§ **Activity**: Each record below should be written out again exactly.
BEGIN
Relaxed structures: NbWS2Se2

One point defect at a time was put into NbWS2Se2: W-on-Nb antisite; Se-on-W antisite. The perfect cell has 24 atoms. Its lattice was held, and the atoms relaxed.

A neutral Se-on-W antisite in NbWS2Se2 (P-6m2), 24-atom cell, relaxed in PBE+D3(BJ) (GPAW):
{"group": "Amm2", "cell": {"a": 12.394, "b": 6.545, "c": 11.336}, "sites": [["Nb", "2b", 0.5, 0, 0.1657], ["Nb", "2b", 0.5, 0, 0.6669], ["Nb", "4e", 0.5, 0.2494, 0.9178], ["S", "4c", 0.1225, 0, 0.6632], ["S", "4c", 0.1237, 0, 0.1587], ["S", "8f", 0.1284, 0.2301, 0.9156], ["Se", "2a", 0, 0, 0.3883], ["Se", "4c", 0.3598, 0, 0.8335], ["Se", "4c", 0.3608, 0, 0.3334], ["Se", "8f", 0.3594, 0.2498, 0.5838], ["W", "2a", 0, 0, 0.8299], ["W", "4d", 0, 0.2392, 0.0795]]}
Relaxed crystal structures

NaGaOS (Pmc21), relaxed in r2SCAN:
{"group": "Pmc2_1", "cell": {"a": 3.658, "b": 7.15, "c": 5.595}, "sites": [["Na", "2a", 0, 0.2047, 0], ["Ga", "2b", 0.5, 0.3799, 0.418], ["O", "2b", 0.5, 0.4003, 0.0866], ["S", "2a", 0, 0.2002, 0.5092]]}

Y2Ti2O5S2 (I4/mmm), relaxed in r2SCAN:
{"group": "I4/mmm", "cell": {"a": 3.774, "c": 22.984}, "sites": [["Y", "4e", 0, 0, 0.3338], ["Ti", "4e", 0, 0, 0.0783], ["O", "8g", 0, 0.5, 0.0993], ["O", "2a", 0, 0, 0], ["S", "4e", 0, 0, 0.2047]]}

Sc2ZrO2S2 (P63/mmc), relaxed in r2SCAN:
{"group": "P6_3/mmc", "cell": {"a": 3.519, "c": 19.354}, "sites": [["Sc", "4f", "1/3", "2/3", 0.4306], ["O", "4f", "1/3", "2/3", 0.5431], ["S", "4e", 0, 0, 0.336], ["Zr", "2c", "1/3", "2/3", 0.25]]}

Sc2TiO2S2 (P63/mmc), relaxed in r2SCAN:
{"group": "P6_3/mmc", "cell": {"a": 3.467, "c": 18.963}, "sites": [["Sc", "4f", "1/3", "2/3", 0.4277], ["O", "4f", "1/3", "2/3", 0.5444], ["S", "4e", 0, 0, 0.3302], ["Ti", "2c", "1/3", "2/3", 0.25]]}

Y2ZrO2S2 (P63/mmc), relaxed in r2SCAN:
{"group": "P6_3/mmc", "cell": {"a": 3.692, "c": 20.159}, "sites": [["Y", "4f", "1/3", "2/3", 0.427], ["O", "4f", "1/3", "2/3", 0.5438], ["S", "4e", 0, 0, 0.3301], ["Zr", "2c", "1/3", "2/3", 0.25]]}

ScNbOS2 (R-3m), relaxed in r2SCAN:
{"group": "R-3m", "cell": {"a": 3.416, "c": 48.205}, "sites": [["Sc", "6c", 0, 0, 0.3043], ["Nb", "6c", 0, 0, 0.2328], ["O", "6c", 0, 0, 0.3511], ["S", "6c", 0, 0, 0.0676], ["S", "6c", 0, 0, 0.1323]]}

PdSc2O2S2 (C2/m), relaxed in r2SCAN:
{"group": "C2/m", "cell": {"a": 6.442, "b": 3.466, "c": 9.253, "beta": 91.37}, "sites": [["Sc", "4i", 0.3383, 0, 0.1419], ["O", "4i", 0.6641, 0, 0.0878], ["S", "4i", 0.037, 0, 0.3308], ["Pd", "2d", 0, 0.5, 0.5]]}

Li7Nb7O8S6 (P3), relaxed in r2SCAN:
{"group": "P3", "cell": {"a": 5.832, "c": 12.137}, "sites": [["Nb", "1c", "2/3", "1/3", 0], ["Nb", "3d", 0.1677, 0.3342, -0.0007], ["O", "1b", "1/3", "2/3", 0.1095], ["O", "3d", 0.3346, 0.1673, 0.1122], ["O", "1b", "1/3", "2/3", 0.8919], ["O", "3d", 0.3341, 0.1666, 0.8954], ["Nb", "3d", 0.334, 0.0011, 0.5003], ["S", "1a", 0, 0, 0.3743], ["S", "1b", "1/3", "2/3", 0.3702], ["S", "1c", "2/3", "1/3", 0.3692], ["S", "1a", 0, 0, 0.6313], ["S", "1b", "1/3", "2/3", 0.6277], ["S", "1c", "2/3", "1/3", 0.6306], ["Li", "1a", 0, 0, 0.1876], ["Li", "3d", 0.497, 0.0025, 0.2096], ["Li", "3d", 0.3424, -0.0121, 0.7671]]}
END
§ **Written answer**:
Relaxed structures: NbWS2Se2

One point defect at a time was put into NbWS2Se2: W-on-Nb antisite; Se-on-W antisite. The perfect cell has 24 atoms. Its lattice was held, and the atoms relaxed.

A neutral Se-on-W antisite in NbWS2Se2 (P-6m2), 24-atom cell, relaxed in PBE+D3(BJ) (GPAW):
{"group": "Amm2", "cell": {"a": 12.394, "b": 6.545, "c": 11.336}, "sites": [["Nb", "2b", 0.5, 0, 0.1657], ["Nb", "2b", 0.5, 0, 0.6669], ["Nb", "4e", 0.5, 0.2494, 0.9178], ["S", "4c", 0.1225, 0, 0.6632], ["S", "4c", 0.1237, 0, 0.1587], ["S", "8f", 0.1284, 0.2301, 0.9156], ["Se", "2a", 0, 0, 0.3883], ["Se", "4c", 0.3598, 0, 0.8335], ["Se", "4c", 0.3608, 0, 0.3334], ["Se", "8f", 0.3594, 0.2498, 0.5838], ["W", "2a", 0, 0, 0.8299], ["W", "4d", 0, 0.2392, 0.0795]]}
Relaxed crystal structures

NaGaOS (Pmc21), relaxed in r2SCAN:
{"group": "Pmc2_1", "cell": {"a": 3.658, "b": 7.15, "c": 5.595}, "sites": [["Na", "2a", 0, 0.2047, 0], ["Ga", "2b", 0.5, 0.3799, 0.418], ["O", "2b", 0.5, 0.4003, 0.0866], ["S", "2a", 0, 0.2002, 0.5092]]}

Y2Ti2O5S2 (I4/mmm), relaxed in r2SCAN:
{"group": "I4/mmm", "cell": {"a": 3.774, "c": 22.984}, "sites": [["Y", "4e", 0, 0, 0.3338], ["Ti", "4e", 0, 0, 0.0783], ["O", "8g", 0, 0.5, 0.0993], ["O", "2a", 0, 0, 0], ["S", "4e", 0, 0, 0.2047]]}

Sc2ZrO2S2 (P63/mmc), relaxed in r2SCAN:
{"group": "P6_3/mmc", "cell": {"a": 3.519, "c": 19.354}, "sites": [["Sc", "4f", "1/3", "2/3", 0.4306], ["O", "4f", "1/3", "2/3", 0.5431], ["S", "4e", 0, 0, 0.336], ["Zr", "2c", "1/3", "2/3", 0.25]]}

Sc2TiO2S2 (P63/mmc), relaxed in r2SCAN:
{"group": "P6_3/mmc", "cell": {"a": 3.467, "c": 18.963}, "sites": [["Sc", "4f", "1/3", "2/3", 0.4277], ["O", "4f", "1/3", "2/3", 0.5444], ["S", "4e", 0, 0, 0.3302], ["Ti", "2c", "1/3", "2/3", 0.25]]}

Y2ZrO2S2 (P63/mmc), relaxed in r2SCAN:
{"group": "P6_3/mmc", "cell": {"a": 3.692, "c": 20.159}, "sites": [["Y", "4f", "1/3", "2/3", 0.427], ["O", "4f", "1/3", "2/3", 0.5438], ["S", "4e", 0, 0, 0.3301], ["Zr", "2c", "1/3", "2/3", 0.25]]}

ScNbOS2 (R-3m), relaxed in r2SCAN:
{"group": "R-3m", "cell": {"a": 3.416, "c": 48.205}, "sites": [["Sc", "6c", 0, 0, 0.3043], ["Nb", "6c", 0, 0, 0.2328], ["O", "6c", 0, 0, 0.3511], ["S", "6c", 0, 0, 0.0676], ["S", "6c", 0, 0, 0.1323]]}

PdSc2O2S2 (C2/m), relaxed in r2SCAN:
{"group": "C2/m", "cell": {"a": 6.442, "b": 3.466, "c": 9.253, "beta": 91.37}, "sites": [["Sc", "4i", 0.3383, 0, 0.1419], ["O", "4i", 0.6641, 0, 0.0878], ["S", "4i", 0.037, 0, 0.3308], ["Pd", "2d", 0, 0.5, 0.5]]}

Li7Nb7O8S6 (P3), relaxed in r2SCAN:
{"group": "P3", "cell": {"a": 5.832, "c": 12.137}, "sites": [["Nb", "1c", "2/3", "1/3", 0], ["Nb", "3d", 0.1677, 0.3342, -0.0007], ["O", "1b", "1/3", "2/3", 0.1095], ["O", "3d", 0.3346, 0.1673, 0.1122], ["O", "1b", "1/3", "2/3", 0.8919], ["O", "3d", 0.3341, 0.1666, 0.8954], ["Nb", "3d", 0.334, 0.0011, 0.5003], ["S", "1a", 0, 0, 0.3743], ["S", "1b", "1/3", "2/3", 0.3702], ["S", "1c", "2/3", "1/3", 0.3692], ["S", "1a", 0, 0, 0.6313], ["S", "1b", "1/3", "2/3", 0.6277], ["S", "1c", "2/3", "1/3", 0.6306], ["Li", "1a", 0, 0, 0.1876], ["Li", "3d", 0.497, 0.0025, 0.2096], ["Li", "3d", 0.3424, -0.0121, 0.7671]]}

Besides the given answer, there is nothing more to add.